Volume VIII. The Age of Dryden.

XIII. Legal Literature

§ 4. Complications Introduced by the Norman Conquest

The Norman conquest, however, led to complications. The administration of the English law fell into the hands of persons, mainly clerics, who were ignorant not merely of the law itself, but even of the language in which it was promulgated. The English people clamoured for Laga Eadwardi, that is, for the law as it had been observed during the reign of the Confessor. The Normans, for their part—those who were rulers, by means of formal inquests, and private persons, from such sources as were available—made sincere efforts to find out what Laga Eadwardi was, and to render it accessible to the clerical mind through the medium of Latin translations. The works that resulted mark the third period of the history of legal literature in England (1066–1166). The most important among such of them as have survived to the present time are Rectitudines Singularum Personarum, Leges Willelmi I (also in a French version Les Leis Williame), Liber Quadripartitus, Leges Henrici I, and the late Norman and half apocryphal Leges Edwardi Confessoris.

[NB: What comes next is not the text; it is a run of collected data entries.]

First-principles data

Ca2NI [P63/mmc] was studied in r2SCAN+D3(BJ)-ATM (remark: without LO-TO splitting), where its highest zone-center phonon equals 476 cm-1. cesium yttrium lutetium sulfide (Cs2YLuS4) [P-3m1, no. 164] was studied in r²SCAN (remark: without LO-TO splitting), where its highest zone-center phonon equals 305 cm-1. Within CHGNet 0.3.0 (machine-learned potential), Mo4W5 intermetallic [P-3m1, no. 164] (under +1.5% shear between [1-100] and [0001]) (remark: without LO-TO splitting) is found to have a highest zone-center phonon of 158 cm-1. Y2Ni2In [Immm] was studied in PBEsol (remark: without LO-TO splitting), where its highest zone-center phonon equals 212 cm-1. lithium ruthenium fluoride (LiRuF6) [R-3, no. 148] was studied in HSE06 (remark: without LO-TO splitting), where its highest zone-center phonon equals 690 cm-1. sodium silver aluminum sulfide (NaAgAl2S4) [I-4, no. 82] ((001)-plane biaxial strain: +2%, cell clamped out of plane) was studied in HSE06 (remark: without LO-TO splitting), where its highest zone-center phonon equals 427 cm-1. Within SevenNet-l3i5 (machine-learned potential), WMo2 intermetallic [Fd-3m, no. 227] (same cell size and shape as WCr2) (remark: without LO-TO splitting) is found to have a highest zone-center phonon of 563 cm-1. Within r²SCAN, scandium indium aluminum nitride (Sc2InAlN4) [Pm, no. 6] (-1% strain applied along the [010] axis) (remark: without LO-TO splitting) is found to have a highest zone-center phonon of 681 cm-1. Within PET-OMat-S+D3(BJ) (machine-learned potential), AgCuIn2Te4 [I-4] (at 4 GPa) (remark: without LO-TO splitting) is found to have a highest zone-center phonon of 202 cm-1. Within PBEsol, RbNa2CuO2 [I4/mmm] (remark: without LO-TO splitting) is found to have a highest zone-center phonon of 619 cm-1. barium magnesium hafnium selenide (BaMgHfSe4) [P4/nbm, no. 125] was studied in PBEsol (remark: without LO-TO splitting), where its highest zone-center phonon equals 318 cm-1. Al5AsSb4 [R3m, no. 160] (3 GPa) was studied in PBEsol (remark: without LO-TO splitting), where its highest zone-center phonon equals 371 cm-1.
Calculated properties

formula; symmetry; method; volume [Å³ per atom]
SrLa2ZrO6; R3; SevenNet-l3i5 (machine-learned potential); 16.5
BaPbWO6; P312; DFT-PBEsol; 16.3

Calculated properties

crystal, system, functional, remark, base-10 logarithm of the uptake rate on W(110) relative to SiO2 at 150 °C, base-10 logarithm of the uptake rate on W(110) relative to SiO2 at 250 °C, base-10 logarithm of the uptake rate on W(110) relative to SiO2 at 350 °C
bare W(110) surface relative to amorphous SiO2 with 4.1 OH nm⁻², "initial uptake of HfCl4 after the inhibitor 1,3-dimethylimidazol-2-ylidene (100 Pa; a layer with a one-molecule gap in each cell wherever it stays, which leaves SiO2 with none), precursor partial pressure 10 Pa", transition-state theory on rev-vdW-DF2//r2SCAN+rVV10 (no better than guessing on published processes), "this method missed its lab check on sticking probabilities; first steps on ideal surfaces, not a film's selectivity; one patch of a glass that a learned potential made; the slab has a lower form; this approach missed its lab check on selectivity; uptake on SiO2 may be too high; uptake on W(110) may be too high", 0.1, 0.4, 0.3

The main fact which emerges from these compilations is that, during the century which followed the Norman conquest, there was no common law in England. “The division of the law of England is threefold,” say Leges Henrici; “there is the law of Wessex, the law of Mercia, and the Danelaw.” It was the task of the Angevins, and especially of Henry II, not only to weld the peoples of England together and to amalgamate the institutions of conquerors and conquered, but, also, to create the common law.